In the course of the last two decades the size and range of machine learning have grown enormously, and it is now widely recognized that they have many uses both in research and industries. One such use is the application of machine learning to finance-related studies. For instance, the foreign exchange market (Forex) is a global decentralized or over-the-counter market for the trading of currencies. In several companies, the main goal is to correctly predict the direction of future price movements of currency pairs. However, anticipating where the exchange rate is going on a consistent basis is far from easy, as dozens of different factors impact the forex market. In the past, investors and traders came up with a range of tools in trying to predict forex movements. In this study, I utilized different cutting-edge models to predict the direction of forex movement based on daily financial news headlines.
import warnings
import nltk
import numpy as np
import pandas as pd
import plotly.express as px
import plotly.io as pio
from plotly.offline import plot_mpl
import matplotlib.pyplot as plt
from abc import ABCMeta, abstractmethod
from pandas.core.common import flatten
from nltk import word_tokenize
from nltk.corpus import stopwords
from sklearn.feature_extraction.text import TfidfVectorizer
from sklearn.model_selection import train_test_split
from sklearn.model_selection import RandomizedSearchCV
from sklearn.model_selection import GridSearchCV
from sklearn.model_selection import StratifiedKFold
from sklearn.neighbors import KNeighborsClassifier
from sklearn.ensemble import ExtraTreesClassifier
from sklearn.ensemble import RandomForestClassifier
from sklearn.ensemble import AdaBoostClassifier
from sklearn.tree import DecisionTreeClassifier
from sklearn.ensemble import VotingClassifier
from sklearn.metrics import confusion_matrix
from sklearn.metrics import f1_score
from sklearn.metrics import roc_auc_score
from sklearn.metrics import matthews_corrcoef
from gensim.models import KeyedVectors
from gensim.models.word2vec import Word2Vec
from xgboost import XGBClassifier
from collections import Counter
from collections import defaultdict
plt.style.use('seaborn-paper')
warnings.filterwarnings("ignore")
I crawled the data from Inshorts using web scraping technique. Web scaping is a technique of automating the extraction of data efficiently and effectively. I extract headlines and articles of financial news from by using python package, BeautifulSoup and Selenium. Inshorts is an app that has news stories in 60 words bites for majority of readers all over the world. It was set up by Azhar Iqubal, Anunay Pandey, and Deepit Purkayastha in 2013. For this study, there are three columns in the dataframe, namely date, news headline and news article. Total 2421 rows (from 2013-06-25 to 2020-03-08) can be seen in this dataframe.

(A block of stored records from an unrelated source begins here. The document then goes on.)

formula  space group  method  enthalpy of formation [eV per atom]
Fe1 Sc3 Te2 Zr3  P6̄2m  r²SCAN  -0.55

With HSE06 hybrid DFT, we obtain for NaLiHg2F6 (R-3) a calculated E<sub>g</sub> of 3.96 eV.
Calculations on Sr<sub>2</sub>MnReO<sub>6</sub> double perovskite with r2SCAN+U yield a calculated E<sub>g</sub> of 0.00 eV.
Calculations on NaIn2UBr6 (R3) with r2SCAN+U yield a calculated E<sub>g</sub> of 2.32 eV.
With r2SCAN+rVV10, we obtain for monoclinic C<sub>2</sub>H<sub>7</sub>NO<sub>2</sub>S (P2<sub>1</sub>/c, monoclinic) a calculated E<sub>g</sub> of 6.16 eV.
Calculations on ScIr4Ga3 (P4/mmm) with r2SCAN meta-GGA yield a calculated E<sub>g</sub> of 0.00 eV.
With HSE06 hybrid DFT, we obtain for trigonal SrHfTeO<sub>6</sub> (P-31c, trigonal) a calculated E<sub>g</sub> of 4.84 eV.
With r2SCAN meta-GGA, we obtain for monoclinic BaAmO<sub>3</sub> (C2/c, monoclinic) a calculated E<sub>g</sub> of 0.75 eV.
Calculations on orthorhombic Ca<sub>3</sub>PdSb<sub>2</sub> (Pnma, orthorhombic) with HSE06 hybrid DFT yield a calculated E<sub>g</sub> of 0.61 eV.
With HSE06 hybrid DFT, we obtain for Zr2NbSe4 (C2/m) a calculated E<sub>g</sub> of 0.00 eV.
Calculations on monoclinic K<sub>2</sub>Ni(NO<sub>3</sub>)<sub>4</sub> (Cc, monoclinic) with HSE06 hybrid DFT yield a calculated E<sub>g</sub> of 4.96 eV.
Calculations on tetragonal K<sub>2</sub>SeBr<sub>4</sub> (I4/mmm, tetragonal) with HSE06 hybrid DFT yield a calculated E<sub>g</sub> of 2.77 eV.
Calculations on monoclinic Mn(HSO<sub>4</sub>)<sub>2</sub>·H<sub>2</sub>O (P2<sub>1</sub>/c, monoclinic) with HSE06 hybrid DFT yield a calculated E<sub>g</sub> of 6.22 eV.
Calculations on monoclinic KNaBi<sub>2</sub>Cl<sub>8</sub> (P2/m, monoclinic) with HSE06 hybrid DFT yield a calculated E<sub>g</sub> of 3.35 eV.
With HSE06 hybrid DFT, we obtain for cubic ScAgSn (F-43m, cubic) a calculated E<sub>g</sub> of 0.00 eV.
With r2SCAN meta-GGA, we obtain for orthorhombic ordered ZnIn<sub>0.5</sub>Ga<sub>0.5</sub> (Cmcm, orthorhombic) a calculated E<sub>g</sub> of 0.00 eV.
Calculations on Na4RuH6 (R-3c) with HSE06 hybrid DFT yield a calculated E<sub>g</sub> of 3.42 eV.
DFT results

We ran PBE on CdSnPBi (space group R3m, No. 160) and found that its lattice constant a is 4.482 Å, its lattice constant c is 22.41 Å, its density is 6.018 g/cm³, its mean distance to the nearest neighbour is 2.650 Å and its shortest distance between two atoms is 2.524 Å. We ran SCAN on a Bi-on-Sn substitution in SnMg2GeO6 (space group R3, No. 146) (1-in-4 replacement) and found that its net spin moment of the cell is 1 μB and its largest spin moment on one atom is 0.177 μB. We ran PBE on Li4Zn3CdAs4 (space group P-43m) and found that its mean electron effective mass is 0.03 m_e. We ran PET-MAD-S 1.6 (machine-learned potential) on ZnGeN2 (space group P21/c, No. 14) and found that its formation energy is -0.3 eV/atom. We ran PBEsol on a neutral As-on-Sb antisite defect (next to 3 Al and 1 B) in Al4B2As3Sb3 (space group P3m1, No. 156) (calculated in a cell of 36 atoms) and found that its mean outward shift of the defect site's first shell of neighbours is -0.161 Å and its largest shift of a host atom is 0.163 Å. We ran PBE on the (11-20) surface of ZrTaCN (space group R3m) (4.8 Å film) and found that its surface energy is 2.9 J/m2. When Al4PSbAs2 (space group Pm) is calculated with RPBE (remark: doubtful), the hole mass (harmonic mean over directions) is 0.375 m_e. When NiAs-type TiAs (-0.8% biaxial strain in the (0001) plane) is calculated with PBEsol, the lattice constant a is 3.583 Å and the lattice constant c is 6.113 Å. In experiments on unstrained TiAs (β, NiAs type, P63/mmc), a = 3.64, c = 6.15 Å.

Computed values

Crystal	Symmetry	Method	Calculated E_g [eV]
cubic Mg2FeH6	Fm-3m	GW (G0W0@PBE)	2.89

DFT results

At the DFT-r2SCAN level, Zn8Ta15WN32 (No. 8) shows a net moment of 0.00 μB per atom. According to DFT-r2SCAN, Tm3S4 (No. 65) (remark: 4f moments left out) has a net moment of 0.00 μB per atom. At the r2SCAN+rVV10 level, MnTa4C2S4 (No. 10) shows a net moment of 0.00 μB per atom. At the DFT-r2SCAN level, CuMg5O6 (No. 12) shows a net moment of 0.00 μB per atom. At the r2SCAN+rVV10 level, Cu2CdGeTeS3 (No. 8) shows a net moment of 0.00 μB per atom. According to DFT-r2SCAN, LaNi2Si2 (I4/mmm) has a net moment of 0.00 μB per atom. According to DFT-r2SCAN, Sc2MgSi2 (No. 127) has a net moment of 0.00 μB per atom. According to DFT-r2SCAN, Mg4Al6O13 (No. 217) has a net moment of 0.00 μB per atom. According to DFT-r2SCAN, FeGaAl (No. 47) has a net moment of 0.00 μB per atom. According to r2SCAN+rVV10, RbGaTe2 (No. 140) has a net moment of 0.00 μB per atom. According to rev-vdW-DF2, MoSi15F64 (No. 215) (remark: the magnetic order is undecided) has a net moment of 0.03 μB per atom. At the DFT-PBEsol level, CuNiS2 (R3m) shows a net moment of 0.00 μB per atom. At the r2SCAN+rVV10 level, Al5Sb3Te3 (No. 17) shows a net moment of 0.00 μB per atom. At the r2SCAN+rVV10 level, Ta6ReAu (No. 200) shows a net moment of 0.00 μB per atom. According to DFT-r2SCAN, Ti15RuS32 (No. 166) has a net moment of 0.03 μB per atom. According to DFT-r2SCAN, ScNiAsO (P4/nmm) has a net moment of 0.00 μB per atom. According to DFT-r2SCAN, MgPt (No. 198) has a net moment of 0.00 μB per atom. At the r2SCAN+rVV10 level, ZnXe7I8F56 (No. 12) shows a net moment of 0.00 μB per atom. According to DFT-r2SCAN, Sm2Ru (Pnma) (remark: 4f moments left out) has a net moment of 0.00 μB per atom. According to r2SCAN+rVV10, Ti5CuSn3 (P63/mcm) has a net moment of 0.26 μB per atom. At the DFT-HSE06 level, LuGa(BO3)2 (R-3) shows a net moment of 0.00 μB per atom. At the r2SCAN+D4 level, Cu2Zn (No. 164) shows a net moment of 0.00 μB per atom. At the DFT-PBEsol level, Zr4TiSiSb2 (No. 140) shows a net moment of 0.00 μB per atom. According to DFT-r2SCAN, YZr2N2 (No. 71) has a net moment of 0.00 μB per atom. At the HSEsol level, Ag32Zr7SiSe32 (I-42m) shows a net moment of 0.00 μB per atom. According to HSEsol, Cs4Sc3GaP8S28 (No. 5) has a net moment of 0.00 μB per atom. According to HSE06+D3, In3Ga5O12 (Ia-3d) has a net moment of 0.00 μB per atom. According to DFT-r2SCAN, Bi2In3O8 (Pm) has a net moment of 0.00 μB per atom. According to r2SCAN+rVV10, BaSm2O4 (Pnma) (remark: 4f moments left out) has a net moment of 0.00 μB per atom. According to rev-vdW-DF2, Ge3TeS2 (No. 156) has a net moment of 0.00 μB per atom. At the r2SCAN+rVV10 level, TlSeS2 (No. 1) shows a net moment of 0.00 μB per atom. At the DFT-r2SCAN level, Zr3TlC (No. 63) shows a net moment of 0.00 μB per atom.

Calculated properties

## trigonal NaLiBe2As2 [P-3m1]
DFT-PBEsol results
V/N: 17 Å3/atom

DFT results

crystal & space group & case & functional & remark & result \\
\hline
Cd3PbS4 & Pm & biaxial ε∥ = +2.25%, (001) plane & hybrid DFT (HSE06) & - & lattice parameter a 7.244 angstrom; b-axis length 4.298 angstrom; unit cell dimension c 7.216 angstrom; ρ_calc 4.986 g/cm³; average nearest-neighbor distance ⟨dNN⟩ 2.590 angstrom; shortest S–neighbor distance in the first coordination shell 2.556 angstrom \\
FeYGe & P4/nmm & - & MS0 & doubtful: a missing or small moment may come from starting with too little spin, or none & ΔHf -0.54 eV per atom \\
ZnMgAsO4F & C2/c & - & DFT (r2SCAN) & - & electron effective mass m* 0.37 m₀ \\
HCl & Pnma & P = 1.5 GPa & DFT (LDA) & - & calculated direct gap Eg,dir 5.043 eV \\
Sn2CaSe3 & P-3m1 & - & DFT (LDA) & - & median photon energy of the optical transitions 2.836 eV \\
SnGe & P63/mmc & - & PET-OMAD-S (machine-learned potential) & - & ΔHf 0.15 eV per atom \\
ScPTe & P4/nmm & - & DFT (PBEsol) & - & cell volume per atom 21.4 Å^3/atom \\
SnNa2F6 & P-31m & - & MS-B86bl & - & calculated band-gap energy 5.66 eV \\
Al8Ir & I4/mmm & - & SevenNet-l3i5 (machine-learned potential) & - & ΔHf -0.19 eV per atom \\
Co4Fe3Si & P4/mmm & - & PBEsol+SOC & - & net spin moment 1.72 μ_B/atom \\
HfSiTe & P4/nmm & - & hybrid DFT (HSE06) & - & calculated band-gap energy 0.00 eV \\
K2NiCl4 & I4/mmm & - & DFT (r2SCAN) & - & calculated band-gap energy 1.03 eV \\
Calculated properties

With HSE06 with spin–orbit coupling, we obtain for the InAs–AlSb heterointerface, pseudomorphic on InAs(110) a conduction band offset ΔE<sub>c</sub> (positive if lower in InAs) of 1.34 eV, a valence band offset ΔE<sub>v</sub> (positive if lower in AlSb) of -0.277 eV, a calculated band gap E<sub>g</sub> of InAs of 0.300 eV and a calculated band gap E<sub>g</sub> of AlSb of 1.36 eV. Experimentally, the interface of AlSb with InAs has a conduction band offset of 1.35 eV (AlSb's edge is the higher, 300 K) and a valence band offset of 0.13 eV (AlSb's edge is the higher, (001) face).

formula; symmetry; method; result
Sr2MgGa3Sn4; No. 115; r²SCAN; "unscreened Drude plasma energy 5.15 eV; smallest eigenvalue of the unscreened plasma frequency tensor 1.72 eV; energy of the lowest plasmon mode 12.13 eV; opaque-surface solar absorptance α_sol 39 %; visible light transmittance of a 10 nm film 15 %; hyperbolic spectral bandwidth Δ(ħω) 0.39 eV"
La4Ir3; No. 166; r²SCAN; "unscreened Drude plasma energy 3.43 eV; smallest eigenvalue of the unscreened plasma frequency tensor 3.04 eV; energy of the lowest plasmon mode 11.26 eV; opaque-surface solar absorptance α_sol 46 %; visible light transmittance of a 10 nm film 25 %; hyperbolic spectral bandwidth Δ(ħω) 0.00 eV"
TiVIr6; No. 123; r²SCAN; "unscreened Drude plasma energy 5.43 eV; opaque-surface solar absorptance α_sol 34 %; visible light transmittance of a 10 nm film 8 %; hyperbolic spectral bandwidth Δ(ħω) 0.00 eV; interband ε2 averaged over 800–2500 nm 43"
Ca2ScIn3; No. 65; r²SCAN; "unscreened Drude plasma energy 4.09 eV; smallest eigenvalue of the unscreened plasma frequency tensor 3.55 eV; energy of the lowest plasmon mode 11.63 eV; plasmonic figure of merit −ε′/ε″ at 633 nm 0.07; opaque-surface solar absorptance α_sol 39 %; visible light transmittance of a 10 nm film 21 %"
ZrPt2Ag; No. 123; r²SCAN; "unscreened Drude plasma energy 4.77 eV; smallest eigenvalue of the unscreened plasma frequency tensor 3.92 eV; energy of the lowest plasmon mode 10.19 eV; interband threshold energy Eib 0.32 eV; opaque-surface solar absorptance α_sol 49 %; visible light transmittance of a 10 nm film 16 %"
BaSr2RhIn; P4/mmm; r²SCAN; "unscreened Drude plasma energy 3.06 eV; smallest eigenvalue of the unscreened plasma frequency tensor 2.58 eV; energy of the lowest plasmon mode 8.47 eV; plasmonic figure of merit −ε′/ε″ at 633 nm 0.11; opaque-surface solar absorptance α_sol 52 %; visible light transmittance of a 10 nm film 44 %"
BaAu2As2; No. 12; r²SCAN; "unscreened Drude plasma energy 2.09 eV; smallest eigenvalue of the unscreened plasma frequency tensor 1.56 eV; energy of the lowest plasmon mode 12.60 eV; opaque-surface solar absorptance α_sol 50 %; visible light transmittance of a 10 nm film 29 %; hyperbolic spectral bandwidth Δ(ħω) 0.00 eV"
Zr2PN; No. 194; r²SCAN; "unscreened Drude plasma energy 2.92 eV; smallest eigenvalue of the unscreened plasma frequency tensor 2.43 eV; energy of the lowest plasmon mode 17.88 eV; opaque-surface solar absorptance α_sol 43 %; visible light transmittance of a 10 nm film 25 %; hyperbolic spectral bandwidth Δ(ħω) 0.00 eV"
LaIrIn4; No. 51; r²SCAN; "unscreened Drude plasma energy 1.78 eV; smallest eigenvalue of the unscreened plasma frequency tensor 1.71 eV; energy of the lowest plasmon mode 12.45 eV; opaque-surface solar absorptance α_sol 42 %; visible light transmittance of a 10 nm film 16 %; hyperbolic spectral bandwidth Δ(ħω) 0.00 eV"
MgNi4Sn6; No. 121; r²SCAN; "unscreened Drude plasma energy 3.97 eV; smallest eigenvalue of the unscreened plasma frequency tensor 3.34 eV; energy of the lowest plasmon mode 14.30 eV; opaque-surface solar absorptance α_sol 38 %; visible light transmittance of a 10 nm film 23 %; hyperbolic spectral bandwidth Δ(ħω) 0.00 eV"
Ni5InTe; P4/mmm; r²SCAN; "unscreened Drude plasma energy 3.56 eV; smallest eigenvalue of the unscreened plasma frequency tensor 3.30 eV; energy of the lowest plasmon mode 16.66 eV; plasmonic figure of merit −ε′/ε″ at 633 nm 0.73; opaque-surface solar absorptance α_sol 35 %; visible light transmittance of a 10 nm film 33 %"
CuP; No. 63; r²SCAN; "unscreened Drude plasma energy 6.13 eV; smallest eigenvalue of the unscreened plasma frequency tensor 5.47 eV; energy of the lowest plasmon mode 18.05 eV; opaque-surface solar absorptance α_sol 44 %; visible light transmittance of a 10 nm film 41 %; hyperbolic spectral bandwidth Δ(ħω) 0.00 eV"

Calculated properties

* gaseous Cu(NH2)2, name: diamidocopper: ωB97M-V//ωB97X-D3(BJ) (remark: not checked against measurements; the double hybrid and the other functionals disagree; spin-contaminated) vertical ionization potential 8.11 eV
* amorphous Al2O3 with 7.2 OH per nm², reaction butanal → butanal* (bound by its C and its O), 1.11 nm² cell: HSE06-D3(BJ)//r2SCAN+rVV10 (remark: not checked against measurements; one patch of a glass that a learned potential made; the product is barely a minimum; the slab has a lower form) ΔE_rxn (separated reactants → adsorbed products) -0.66 eV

hydroxylated (-111) surface of monoclinic ZrO2, with 4.5 bridging OH groups per nm², reaction [C2H5O]* + HfCl4 → Cl* + [C2H5O]HfCl3* at a full inhibitor layer of ethanol (bound by EtOH + OH* → C2H5O* + H2O; 4.5 per nm²), 1.33 nm² cell, gas at 10 Pa by transition-state theory on HSE06-D3(BJ)//r²SCAN+rVV10 (remark: not checked against measurements; from a constrained structure, not a true saddle; with estimated vibrations) => log10 of the reaction probability at 250 °C 0.0
RhSi (space group Pnma), interstitial N, most stable site, N next to 3 Si and 1 Rh, N taken from NH3 with release of H2 by r²SCAN+rVV10 on rescaled r²SCAN geometries (remark: not checked against measurements) => E_sol (no ZPE) 2.99 eV, solution energy with zero-point vibrational energy (ZPVE) evaluated at the r2SCAN level 2.58 eV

news = pd.read_csv("news\indian_news_large.csv")
news["date"] = pd.to_datetime(news["news_date"])
news = news[news["news_category"] == "business"]
news = news[["date", "news_headline", "news_article"]]
news = news.groupby(['date'],as_index=False).agg({'news_headline': 'sum', "news_article": "sum"})
news.sort_values(by='date')
news.head()
date | news_headline | news_article | |
---|---|---|---|
0 | 2013-06-25 | IIM-Kozhikode: 54.29% women in new batchGoogle... | IIM, Kozhikode's will have a record 54.29% of ... |
1 | 2013-06-26 | Telecom operators slashing data charges'Amul' ... | Smartphone owners in India are in for a treat ... |
2 | 2013-06-27 | Samsung shares hit a 9-month low | Samsung Electronics shares slumped 3% to a nin... |
3 | 2013-06-28 | Cabinet approves doubling of Gas pricesGoogle ... | Despite opposition, the Cabinet Committee on E... |
4 | 2013-06-29 | BlackBerry's share price dropped by 25%Petrol ... | BlackBerry's share price dropped by 25% in pre... |
I downloaded the forex data from Mecklai Financial. After pre-processing, I get a new column "label", which means the differentiation between two days. If label is assigned to 1, it means this forex grew. Instead, the forex dropped. For this study, I used only GBP/USD price from the Macrotrends website. Macrotrends provides lots of foreign exchange data, such as EUR/USD, USD/JPY, USD/CNY, AUD/USD, EUR/GBP, USD/CHF, EUR/CHF, GBP/JPY and EUR/JPY. Moreover, they also illustrate interactive historical chart showing the daily forex price.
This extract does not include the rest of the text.